[Aim of the task]
In the exchange about Palin's accent, whose latest column on Rep. Paul Ryan did Al H. get to thinking about?

[Excerpt]
I know she can’t help it, but that wiss-CAN-sinn esque accent could grate carrots. I can’t bear to listen to that woman for more than 5 minutes (and I’ve been conditioned to endure pain with patience). Why couldn’t she have been from the South?

LA replies:

Anyone can help it. People who don’t want to keep an uncouth regional accent and want to improve their speech and pronunciation do so.

Al H. writes:

After reading your post I got to thinking about George Will’s latest column on Rep. Paul Ryan. If conservatives were serious about making fundamental changes in how government should work, Ryan should have been given a platform to express his proposals. He should have been the keynote speaker at the Tea Party convention, he should be the keynote speaker at CPAC. Instead they have Sarah Palin and Glenn Beck telling us Obama’s policies are taking us in the wrong direction. As if we didn’t know that.

I also have to take objection to Van Wijk’s statement that Palin’s accent is Wisconsin esque, I’m from Wisconsin and nobody I know speaks anything like that. Aside from a few small communities near the UP (Upper Peninsula of Michigan) nobody in Wisconsin has much of an accent at all and from what I’ve heard nobody from the Anchorage or the Mat-Su Valley area speaks like her. Kind of a mystery why she speaks like that.

Keep up the good work.

[Source data]
DFT results

1. otherwise hydrogen-terminated Si(110) surface, gain peak (mostly the Si-H stretch of SiH bonded to three Si) in the infrared difference spectrum (after less before, reacting groups only, field normal to the surface, 20 cm-1 line width) of the step SiH3Cl(g) → SiH3* + Cl* (at two bonded surface atoms (bare Si and bare Si)), computational cell 1.3 nm² in area: r²SCAN+rVV10 (remark: not checked against measurements; this method's intensities are noisy on Si and Ge, and weak ones by twofold or more; the product may have lower forms) IR intensity gain per cell, expressed as a single line of equal peak height 10 km/mol
2. α-cristobalite SiO2(101) surface with 4.9 single silanol groups per nm², gain peak (mostly the O-H stretch of hydrogen-bonded OH bonded to Si) in the infrared difference spectrum (after less before, reacting groups only, field normal to the surface, 20 cm-1 line width) of the step O-H* + Hf(NEtMe)4 → O-Hf(NEtMe)3* + HNEtMe, computational cell 1.6 nm² in area: r²SCAN+rVV10 (remark: not checked against measurements; the product may have lower forms) IR intensity gain per cell, expressed as a single line of equal peak height 590 km/mol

First-principles data

KNa2GaH6 in Fm-3m by HSE06 (remark: doubtful: the cell and its end members may not have kept one structure) => ΔH_mix relative to K3GaH6 (Fm-3m) and Na3GaH6 (Fm-3m) 113.7 meV/atom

Computed values

derived from HSE06, and from the study of a defect (r²SCAN, against HSE06's band edges) run on Y2Al25N27 (space group F222), Be on Al's site finished: ΔE between dopant acceptor level EA and nearest band edge = 1.82 eV
derived from HSE06, and from the study of a defect (r²SCAN+rVV10, against HSE06's band edges, with one trapped carrier's self-interaction removed) run on B5O6Cl3 (space group R-3c), Be_B finished: ΔE between dopant acceptor level EA and nearest band edge = 2.72 eV
derived from HSE06, and from the study of a defect (r²SCAN+rVV10, against HSE06's band edges, with one trapped carrier's self-interaction removed) run on Zn2AsCl (space group I-42d), Li_Zn finished: ΔE between dopant acceptor level EA and nearest band edge = 1.10 eV
derived from HSE06, and from the study of a defect (r²SCAN, against HSE06's band edges, with one trapped carrier's self-interaction removed) run on ZnAlON (space group P42/m), Be_Al finished: ΔE between dopant acceptor level EA and nearest band edge = 1.48 eV
derived from HSE06, and from the study of a defect (r²SCAN, against HSE06's band edges) run on Ba4Sr4Ca4H5F19 (space group P3m1), Na_Ca finished: ΔE between dopant acceptor level EA and nearest band edge = 2.26 eV
derived from HSE06, and from the study of a defect (r²SCAN, against HSE06's band edges) run on Dy9Y6H4O15F11 (space group Cm), Ca on Dy's site (remark: 4f levels left out) finished: ΔE between dopant acceptor level EA and nearest band edge = 2.35 eV
derived from HSE06, and from the study of a defect (r²SCAN, against HSE06's band edges, with one trapped carrier's self-interaction removed) run on CsAlAs2Se5 (space group P1), Ge on As's site finished: ΔE between dopant acceptor level EA and nearest band edge = 1.06 eV
derived from HSE06, and from the study of a defect (r²SCAN+rVV10, against HSE06's band edges) run on K5AgO2S (space group P4/mmm), N_O finished: ΔE between dopant acceptor level EA and nearest band edge = 0.63 eV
{"compound": "tetragonal NiPtAl₄", "space_group": "P4/mmm, No. 123", "method": "RPA@r²SCAN", "mixing enthalpy with respect to Fm3̄m PtAl₂ and Fm3̄m NiAl₂ [meV per atom]": 11.84}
Simulation summary

With rVV10, we obtain for Zr₃S₂Te₄ [No. 156] a lowest zone-centre optic mode frequency (negative when imaginary) of 19.34 cm⁻¹.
DFT-r2SCAN predicts that the (103) face of tetragonal Sr4In2N (I41/amd, no. 141) (2 Sr termination above In) has a surface energy of 0.66 J/m2. DFT-r2SCAN predicts that the (103) face of tetragonal NpRh2Ge2 (I4/mmm, no. 139) (Rh termination above Ge) has a surface energy of 1.23 J/m2.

tetragonal KLiTe [P4/nmm]
functional: PBEsol
lattice constant a: 4.775 Å
lattice constant c: 7.646 Å
density: 3.308 g/cm³
mean distance to the nearest neighbour: 3.060 Å
expt.: a = 4.839 Å (Guinier X-ray powder diffraction)

tetragonal PdFeOTe [P4/nmm], under 1.5 GPa
functional: r²SCAN
remark: doubtful: it relaxed to a cell whose proportions differ from the given one's by over 8%
net magnetic moment: 1.1 μB per atom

Compound & Symmetry & Case & Functional & Remark & Result \\
\hline
TiSnTe$_4$ & P3m1 & - & r2SCAN+SOC & - & density of states within about 0.2 eV of the Fermi level 0.434 states/eV per atom \\
Sc$_2$YAlO$_6$ & R-3 & - & DFT (r2SCAN) & - & bulk modulus 160 GPa \\
Y$_6$AsPSe$_4$ & C2/m & - & DFT-LDA & doubtful: it includes the strain energy of another functional's geometry & energy of mixing from Y3PSe2 and Y3AsSe2 in the P-3m1 structure 0.464 meV/atom \\
Sr$_2$SiF$_8$ & C2/m & - & DFT (PBEsol) & - & lowest optical phonon at the zone centre (negative if imaginary) 78.79 cm⁻¹; mean electronic relative permittivity 2.137; long-wavelength refractive index (mean over directions) 1.462 \\
RbKNaAs & F-43m & - & MACE-MPA-0 (machine-learned potential) & - & formation energy -0.3 eV/atom \\
CoGaGe & F-43m & - & DFT (r2SCAN) & - & lattice constant a 5.584 Å; density 7.679 g/cm³; mean distance to the nearest neighbour 2.418 Å \\
LaZrCo$_2$Si$_2$ & P-3m1 & biaxially strained by -3% in the (0001) plane & hybrid DFT (HSE06) & - & volume 17 Å³/atom \\
BaPtWO$_6$ & P312 & - & DFT (r2SCAN) & - & density 7.344 g/cm³; mean distance to the nearest neighbour 2.022 Å; lattice constant a 5.294 Å; lattice constant c 5.704 Å; mean distance from the W site to its 6 nearest neighbours 1.928 Å \\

Computed values

crystal; symmetry; case; functional; remark; surface energy [J/m2]
Mg4Cu2Zn(0001) surface; No. 166; 14.1 Å film; PBEsol; -; 0.91
TiRuFeGe(110) surface; No. 216; 6.2 Å film; PET-OMat-S (machine-learned potential); -; 2.16
NbAs2(100) surface; No. 12; 16.3 Å film; LDA; doubtful: it includes the strain energy of another functional's geometry; 1.78
V3C(100) surface; No. 59; 10.4 Å film; HSE06; doubtful: it includes the strain energy of another functional's geometry; 3.02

Computed values

1. ZnMgO2 (R-3m), under biaxial strain of -1.5% in the (0001) plane, other dimensions fixed: DFT (PBE) lowest Γ-point phonon frequency excluding acoustic modes (imaginary reported as negative) 169.8 cm-1
2. wurtzite GaSb (P6_3mc), -1.5% axial strain in the [0001] direction: DFT (PBE) lowest Γ-point phonon frequency excluding acoustic modes (imaginary reported as negative) 34.36 cm-1
3. CdSiCS (P3m1), -1.5% uniaxial strain along [0001], other dimensions held: DFT (PBE) lowest Γ-point phonon frequency excluding acoustic modes (imaginary reported as negative) 78.27 cm-1
4. SnZrSe3Te, two-dimensional structure, in-plane εxx = εyy = +3%: PET-OMAD-S (machine-learned potential) lowest Γ-point phonon frequency excluding acoustic modes (imaginary reported as negative) 39.50 cm-1
5. SiGe7 (P-43m), under biaxial strain of +2% in the (110) plane, other dimensions fixed: GFN1-xTB (tight binding) lowest Γ-point phonon frequency excluding acoustic modes (imaginary reported as negative) 68.18 cm-1
6. ZnCdTe2 (P3m1), under biaxial strain of -0.75% in the (0001) plane: PBEsol+D3 lowest Γ-point phonon frequency excluding acoustic modes (imaginary reported as negative) 19.58 cm-1
7. Al3P2Sb (P3m1): DFT (PBE) lowest Γ-point phonon frequency excluding acoustic modes (imaginary reported as negative) 62.54 cm-1
8. Pt2Pd (P-3m1): EAM (force field) lowest Γ-point phonon frequency excluding acoustic modes (imaginary reported as negative) 65.49 cm-1
9. PdNi3 (Fm-3m), P = 4 GPa: MEAM (force field) lowest Γ-point phonon frequency excluding acoustic modes (imaginary reported as negative) 224.1 cm-1
10. In2SbCl (Pmn2_1): DFT (PBEsol) lowest Γ-point phonon frequency excluding acoustic modes (imaginary reported as negative) 11.36 cm-1
11. ZnCdCl4 (I-4): PET-MAD-S 1.6 (machine-learned potential) lowest Γ-point phonon frequency excluding acoustic modes (imaginary reported as negative) 54.85 cm-1
12. InGaN2 (P-4m2), +0.5% biaxial strain in the (001) plane: GFN1-xTB (tight binding) lowest Γ-point phonon frequency excluding acoustic modes (imaginary reported as negative) 103.2 cm-1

DFT results

When TiSi₂O₆ [C222] is calculated with CHGNet 0.3.0 (machine-learned potential), the mean atomic volume is 16.1 Å³/atom.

Simulation summary

wurtzite AlN (space group P6_3mc), Zr substituting for Al, zero net charge, N↑ − N↓ = 1 by r2SCAN → Zr displacement from the ideal lattice site 0.23 Å
zinc-blende AlP (space group F-43m), Zr substituting for Al, charge state +1 by r2SCAN → Zr displacement from the ideal lattice site 0.01 Å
## ordered Hf$_{0.5}$Zr$_{0.25}$Ti$_{0.25}$Si (Pm), under uniaxial strain of -4.5% in the [100] direction, other dimensions fixed
DFT-r2SCAN results
remark: doubtful
energy relative to the unstrained cell: 37.61 meV/atom

## Ag-Ga compound Ag$_{7}$Ga$_{2}$ (P$\bar{3}$m1), under uniaxial strain of +2% in the [0001] direction
r²SCAN-L results
remark: doubtful
energy relative to the unstrained cell: 2.387 meV/atom

## Au (Fm$\bar{3}$m), under uniaxial strain of +2.4% in the [110] direction, other dimensions fixed
DFT-PBEsol results
remark: doubtful: the k-mesh, or the interpolation on it, may be too coarse
energy relative to the unstrained cell: 4.113 meV/atom
uniaxial stress, positive in tension: 3.656 GPa

## Co-Ga compound Co$_{3}$Ga (Pm$\bar{3}$m), biaxial ε$_{∥}$ = +2%, (001) plane
SevenNet-l3i5 (machine-learned potential) results
energy relative to the unstrained cell: 2.112 meV/atom
mean in-plane stress, positive in tension: 1.347 GPa

## Sn$_{8}$GePb$_{7}$ (P$\bar{4}$), biaxial ε$_{∥}$ = -2.4%, (110) plane
DFT-r2SCAN results
remark: doubtful
energy relative to the unstrained cell: 8.992 meV/atom

## TaAs (I41md), +1% uniaxial strain along [100]
r²SCAN+D3(BJ)-ATM results
energy relative to the unstrained cell: 0.968 meV/atom
uniaxial stress, positive in tension: 1.707 GPa

## ordered SnS$_{1.5}$Se$_{0.5}$ (C2/m), +2% biaxial strain parallel to (001), zero out-of-plane strain
rev-vdW-DF2 results
energy relative to the unstrained cell: 5.358 meV/atom
mean in-plane stress, positive in tension: 1.771 GPa

## In$_{6}$AlSb$_{7}$ (indium aluminum antimonide) (R3m), under uniaxial strain of -1.5% in the [1$\bar{1}$00] direction
BEEF-vdW results
energy relative to the unstrained cell: 1.235 meV/atom
uniaxial stress, positive in tension: -0.741 GPa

Calculated properties

Calculations on Ga at the Hg position (site 1 of 3) in Hg₃S₂Se (Cc) (on 1 of 18 sublattice sites) with r2SCAN yield a calculated gap between filled and empty levels of 0.000 eV.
RhTa7Nb7ReO40(101) surface [Cm] by r²SCAN -> surface formation energy 0.70 J m⁻²
Mg14NiSn16SiP32 [P1] by r2SCANh -> calculated band gap 0.94 eV
KCuSc2S4 [R3m] by r2SCAN+rVV10 -> volume 20.2 A^3/atom
AlHfTaN4 [P4122] by r²SCAN -> calculated smallest direct gap 0.84 eV
breithauptite (NiSb) by revTPSS -> volume 17.1 A^3/atom [lab value: volume = 17.22 Å³/atom (diffraction)]
LuBi3O6 [P21/m], element: O, temperature: 1200, vacancies: 2 by PET-MAD corrected by r2SCAN+U, by classical dynamics -> log₁₀ D*(O) (value or upper bound, 1200 K, 2% O vacancies, MD with a DFT-corrected MLIP) -5.30 cm²/s, logarithm of the oxygen ion conductivity (or its upper limit) at 1200 K with 2% vacancies on the oxygen sublattice 0.27 log₁₀ of S/cm, O diffusion activation energy E_a (2% of O sites vacant, MD with a DFT-corrected MLIP) 0.53 eV
HfZrO4 [C2/m] by HSE06 -> calculated smallest direct gap 6.43 eV
Ra9Pd6O2(3-1-21) surface [R-3] by r²SCAN -> E_vac − E_F 2.33 eV
double perovskite Sr2InSbO6 by HSE06 -> calculated smallest direct gap 3.61 eV [lab value: optical gap = 4.0 eV (roughly, leaving aside a weak absorption at lower energies, at room temperature, by diffuse reflectance, on a powder)]
LaAu3O6 [P-3m1] by r²SCAN -> volume 15.3 A^3/atom
orthorhombic SmAlO3 by HSE06 (remark: 4f levels left out) -> calculated smallest direct gap 6.37 eV
Sm6Ge2RuS14 [P3] by r²SCAN -> crystal density 5.26 g/cc, energy above the convex hull of competing phases 13 meV atom⁻¹
Gd2B5 [P21/c] by r²SCAN -> formation energy -0.62 eV per atom
Rb3Zr8W44Bi8 [P4/mmm], spin polarisation off by r2SCAN+rVV10 -> volume 22.3 A^3/atom
ZnHfO3 [R-3c] by HSE06 -> calculated band gap 5.21 eV
Y4Rh3Pt9 [I4/mmm] by r²SCAN -> crystal density 14.85 g/cc, energy above the convex hull of competing phases 25 meV atom⁻¹, atomization energy per atom 6.17 eV per atom, total DOS at the Fermi energy 0.88 per eV per atom
KSr2Ir6Si6 [Fmmm] by r²SCAN -> formation energy -0.82 eV per atom
CsPt4Ga3 [P4/mmm], face: (0 0 1) by r2SCAN+rVV10 -> {001} Wulff area fraction 46 %
CsLiAl4Sb2Te4(001) surface [I-4m2] by band alignment in G0W0 (on r2SCAN's bands) -> E_vac − E_VBM at the G0W0 level 2.69 eV, E_vac − E_CBM (G_0W_0) 0.40 eV
Li4Zn3S5 [R3m] by r²SCAN -> formation energy -1.20 eV per atom
La16TbIr15O48(101) surface [P-1] by r²SCAN (remark: may be polar) -> surface formation energy 1.41 J m⁻²
La5Sn4 [Pnma] by r²SCAN -> volume 33.7 A^3/atom [lab value: volume = 32.83 Å³/atom (diffraction)]
Fe2Cr3O12 [P21/c] by r2SCAN+U+rVV10 -> magnetic moment 0.00 μ_B/atom
Bi2NiO6 [P-31m] by r2SCAN+U -> G 52 GPa, elastic modulus (E) 138 GPa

r2SCAN meta-GGA run on wurtzite Al₀.₆₇Sc₀.₃₃N co-doped with Be on 8.33% of cation sites and O on 8.33% of anion sites, stress-free, one quasi-random Al28Sc16Be4N44O4 cell, lowest unconstrained path found for polarization reversal in 48 formula units (remark: not checked against measurements) finished: switching barrier = 48.7 meV per formula unit
r2SCAN meta-GGA run on polar orthorhombic (Pca21) HfO2 with La on 6.25% of the cation sites and Mo on 3.12% of the cation sites, stress-free, one quasi-random Hf29La2MoO64 cell, uniform polarization reversal with the polar and spacer layers swapping roles (remark: not checked against measurements; another path to the same state is lower) finished: switching barrier = 50.0 meV per formula unit
r2SCAN meta-GGA run on wurtzite GaN doped with 4.17% Y on the cation sites, stress-free, one quasi-random Ga46Y2N48 cell, lowest unconstrained path found for polarization reversal in 48 formula units (remark: not checked against measurements) finished: switching barrier = 105.7 meV per formula unit
r2SCAN+rVV10 run on wurtzite GaN doped with 8.33% Dy on the cation sites, stress-free, one quasi-random Ga44Dy4N48 cell, lowest unconstrained path found for polarization reversal in 48 formula units (remark: not checked against measurements) finished: switching barrier = 102.2 meV per formula unit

Calculated properties

We ran LDA on Ca2LaS3 (P-3m1) and found that its volume is 22.3 Å³/atom.
We ran GGA-PBEsol on Hf2AuAg3 (P4mm, #99) and found that its volume is 17.9 Å³/atom.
According to DFT (PBE), monoclinic Al1 O4 Ta1 (space group C2/m, no. 12) has a minimum Al–neighbor distance d<sub>min</sub> of 1.834 Å.
At the HSEsol level, KMnF3 (space group P4/mmm) (on the lattice of KFeF3) shows a magnetization M of 0.0 μ_B/atom.
According to DFT (PBE), Mg3Sc2N4 (space group C2/c) (on the lattice of Mg3Al2N4) has a mean nearest-neighbor separation of 1.986 Å and a Sc-site bond length averaged over the 4 nearest neighbours of 2.032 Å.
According to r2SCAN meta-GGA, YGa5N6 (space group P3m1) has an E<sub>form</sub> of -0.7 eV atom⁻¹.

[Reply]
George Will's